● **WHAT THE TASK REQUIRES**
Your answer should consist only of the lines below from the one with "diamond cubic silicon, point" through the one with "HfO2 in Pca21, F", copied exactly.

● **DATA SHOWN**
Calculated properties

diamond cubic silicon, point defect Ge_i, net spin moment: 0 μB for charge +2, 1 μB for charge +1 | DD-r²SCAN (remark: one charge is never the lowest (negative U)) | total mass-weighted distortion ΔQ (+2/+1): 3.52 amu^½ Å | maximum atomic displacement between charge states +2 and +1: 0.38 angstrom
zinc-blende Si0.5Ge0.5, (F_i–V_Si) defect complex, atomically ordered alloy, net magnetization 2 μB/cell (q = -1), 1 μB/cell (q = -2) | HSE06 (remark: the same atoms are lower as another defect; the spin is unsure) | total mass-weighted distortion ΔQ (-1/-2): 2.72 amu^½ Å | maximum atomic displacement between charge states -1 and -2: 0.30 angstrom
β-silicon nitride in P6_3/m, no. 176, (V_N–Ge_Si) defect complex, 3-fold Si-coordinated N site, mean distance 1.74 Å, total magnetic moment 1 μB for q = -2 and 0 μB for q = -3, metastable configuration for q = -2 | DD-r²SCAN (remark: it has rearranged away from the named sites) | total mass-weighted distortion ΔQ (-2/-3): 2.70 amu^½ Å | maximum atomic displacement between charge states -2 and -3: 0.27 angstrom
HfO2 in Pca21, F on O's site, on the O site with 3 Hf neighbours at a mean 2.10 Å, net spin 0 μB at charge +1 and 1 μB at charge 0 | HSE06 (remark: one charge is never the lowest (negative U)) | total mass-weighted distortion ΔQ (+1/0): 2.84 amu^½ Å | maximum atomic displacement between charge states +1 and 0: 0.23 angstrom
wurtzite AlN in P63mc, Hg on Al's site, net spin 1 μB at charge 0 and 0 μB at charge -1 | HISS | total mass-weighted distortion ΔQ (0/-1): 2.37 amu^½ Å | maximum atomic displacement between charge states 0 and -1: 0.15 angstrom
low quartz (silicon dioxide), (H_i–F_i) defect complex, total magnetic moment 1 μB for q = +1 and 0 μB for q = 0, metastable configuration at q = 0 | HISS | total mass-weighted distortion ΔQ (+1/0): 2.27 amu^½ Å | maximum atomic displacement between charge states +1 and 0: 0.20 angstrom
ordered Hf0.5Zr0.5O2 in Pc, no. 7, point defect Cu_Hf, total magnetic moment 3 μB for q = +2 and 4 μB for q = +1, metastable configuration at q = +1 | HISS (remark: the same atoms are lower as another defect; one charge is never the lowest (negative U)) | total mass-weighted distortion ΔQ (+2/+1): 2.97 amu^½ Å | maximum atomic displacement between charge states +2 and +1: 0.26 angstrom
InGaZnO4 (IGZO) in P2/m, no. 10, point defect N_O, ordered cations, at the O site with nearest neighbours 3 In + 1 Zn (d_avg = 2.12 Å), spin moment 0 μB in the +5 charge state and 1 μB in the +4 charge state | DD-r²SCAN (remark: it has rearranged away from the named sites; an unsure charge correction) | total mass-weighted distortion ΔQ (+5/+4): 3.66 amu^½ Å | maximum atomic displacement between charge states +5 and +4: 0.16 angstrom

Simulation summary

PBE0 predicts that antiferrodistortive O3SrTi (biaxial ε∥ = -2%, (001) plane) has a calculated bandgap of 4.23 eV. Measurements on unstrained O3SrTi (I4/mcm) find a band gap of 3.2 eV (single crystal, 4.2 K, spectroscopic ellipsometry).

● **RESULT BELOW**
diamond cubic silicon, point defect Ge_i, net spin moment: 0 μB for charge +2, 1 μB for charge +1 | DD-r²SCAN (remark: one charge is never the lowest (negative U)) | total mass-weighted distortion ΔQ (+2/+1): 3.52 amu^½ Å | maximum atomic displacement between charge states +2 and +1: 0.38 angstrom
zinc-blende Si0.5Ge0.5, (F_i–V_Si) defect complex, atomically ordered alloy, net magnetization 2 μB/cell (q = -1), 1 μB/cell (q = -2) | HSE06 (remark: the same atoms are lower as another defect; the spin is unsure) | total mass-weighted distortion ΔQ (-1/-2): 2.72 amu^½ Å | maximum atomic displacement between charge states -1 and -2: 0.30 angstrom
β-silicon nitride in P6_3/m, no. 176, (V_N–Ge_Si) defect complex, 3-fold Si-coordinated N site, mean distance 1.74 Å, total magnetic moment 1 μB for q = -2 and 0 μB for q = -3, metastable configuration for q = -2 | DD-r²SCAN (remark: it has rearranged away from the named sites) | total mass-weighted distortion ΔQ (-2/-3): 2.70 amu^½ Å | maximum atomic displacement between charge states -2 and -3: 0.27 angstrom
HfO2 in Pca21, F on O's site, on the O site with 3 Hf neighbours at a mean 2.10 Å, net spin 0 μB at charge +1 and 1 μB at charge 0 | HSE06 (remark: one charge is never the lowest (negative U)) | total mass-weighted distortion ΔQ (+1/0): 2.84 amu^½ Å | maximum atomic displacement between charge states +1 and 0: 0.23 angstrom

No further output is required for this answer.